The second don't is for something similar, it felt weird to read something like that.

The third was for 'she looked squarely at Scorlio, her steely eyes unblinking'. How do you look squarely? And her steely eyes unblinking is a preference thing.
 
By the way, if you have something that you want to have critiqued, don't hesitate in sending it. I think it might be easier to find out how you do things by reading the work of someone who does things differently. For you it will also mean that you get a more objective (or at least more honest) critique.
 

Incanus

Auror
If you had looked up the definition for squarely, you might have better understood.

OED 'squarely' definition 2: Honestly, fairly, in a straightforward manner.
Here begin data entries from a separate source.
Calculated properties

Crystal  Space group  Method  g(EF) [per eV per atom]
Ag₁₇Sr₂  #166  r2SCAN  0.25
Pb₂SrSb₂  #166  r2SCAN+rVV10  0.008
Sn₂LaSb₂  #63  r2SCAN+rVV10  0.32
Rh₂Ba₅O₉  #150  r2SCAN  0.40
Computed values

| formula | system | functional | lowest Wiberg bond order from Ga to ammonia | highest Wiberg bond order from Ga to ammonia | lowest Wiberg bond order from Ga to water | highest Wiberg bond order from Ga to water |
|---|---|---|---|---|---|---|
| aqueous [Ga(NH3)2(H2O)4]³⁺ | octahedral, singlet | ωB97M-V/SMD//B3LYP-D4 with no outer waters | 0.48 | 0.49 | 0.37 | 0.38 |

First-principles data

At the r²SCAN level, LaYZn2As2O2 [P4mm, tetragonal] shows a distance to the next valence band of 0.00 eV.
At the r²SCAN+rVV10 level, Cs6ZnBr8 [R-3] shows a distance to the next valence band of 0.00 eV.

At the MACE-MPA-0 (machine-learned potential) level, In4Ga3AlN8 (P3m1) shows a lowest optical-branch frequency at the BZ center (negative for an imaginary mode) of 40.43 cm^-1. At the PBE+U level, BaEuGe4P4 (P42mc) shows a unit-cell edge length a of 7.601 Å and a lattice constant c of 8.467 Å. At the r2SCAN meta-GGA level, ScNiSb (F-43m) (fixed HoNiSb cell) shows a magnetic moment of 0.0 μB/atom. At the WC level, Ir5NiGe3Si3 (Imm2) (remark: doubtful: it includes the strain energy of another functional's geometry) shows a formation energy per atom of -0.2 eV/atom. According to SevenNet-0+D3(BJ) (machine-learned potential), InAlO3 (R3c) has a lowest optical-branch frequency at the BZ center (negative for an imaginary mode) of 139.7 cm^-1. According to DFT (PBEsol), cubic CsCdCl3 (Pm-3m) (+1.5% biaxial strain in the (001) plane) has a computed min. direct gap of 2.154 eV. When unstrained CsCdCl3 (P63/mmc) is measured, the optical gap is 4.75 eV (optical absorption). According to PBE+U, KNi2F6 (C2/c) has a magnetic moment of 0.0 μB/atom. According to DFT (PBE), CoNiAl2 (P4/mmm) has a D(E) averaged from about 0.2 eV below to about 0.2 eV above EF of 0.604 states/eV per atom and an average Fermi velocity of 3.575 10⁵ m/s.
Simulation summary

## Sn2CsBr5 (I4/mcm), ion: Br, by: vacancy, directions: 1
r2SCAN+rVV10 (on a learned potential's structures, which DFT didn't relax again where its forces were small, with any size correction from that potential's own relaxations) results
Br vacancy migration barrier: 0.39 eV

Fits perfectly what I was trying to say. I see no problem.

The distinctive description of her eyes serves a relevant purpose in the story, seeing as what happens by the end.

Don't fight and struggle with words, understand them and make them your friend and companion as you go forward writing. I make mistakes and do odd things, but I choose most of my words with great care. I enjoy them, I just can't help myself. I'm using words boldly sometimes, and so I goof up from time to time, but I think I'm getting better.
 

T.Allen.Smith

Staff
Moderator
Hello Scribes.

Please keep actual critique and crit discussion in private communication or within the Showcase Forum. The Writing Groups forum is intended as a place to form groups, not operate one.

Thank you.

TAS
 

Caged Maiden

Staff
Article Team
I'd like to trade short stories. What kind of word counts are your stories? I have about 40 short stories, ranging from flash to about 7k, so if you want to trade, I'm down. Send me a PM so I know what you like to read and what style you like to write.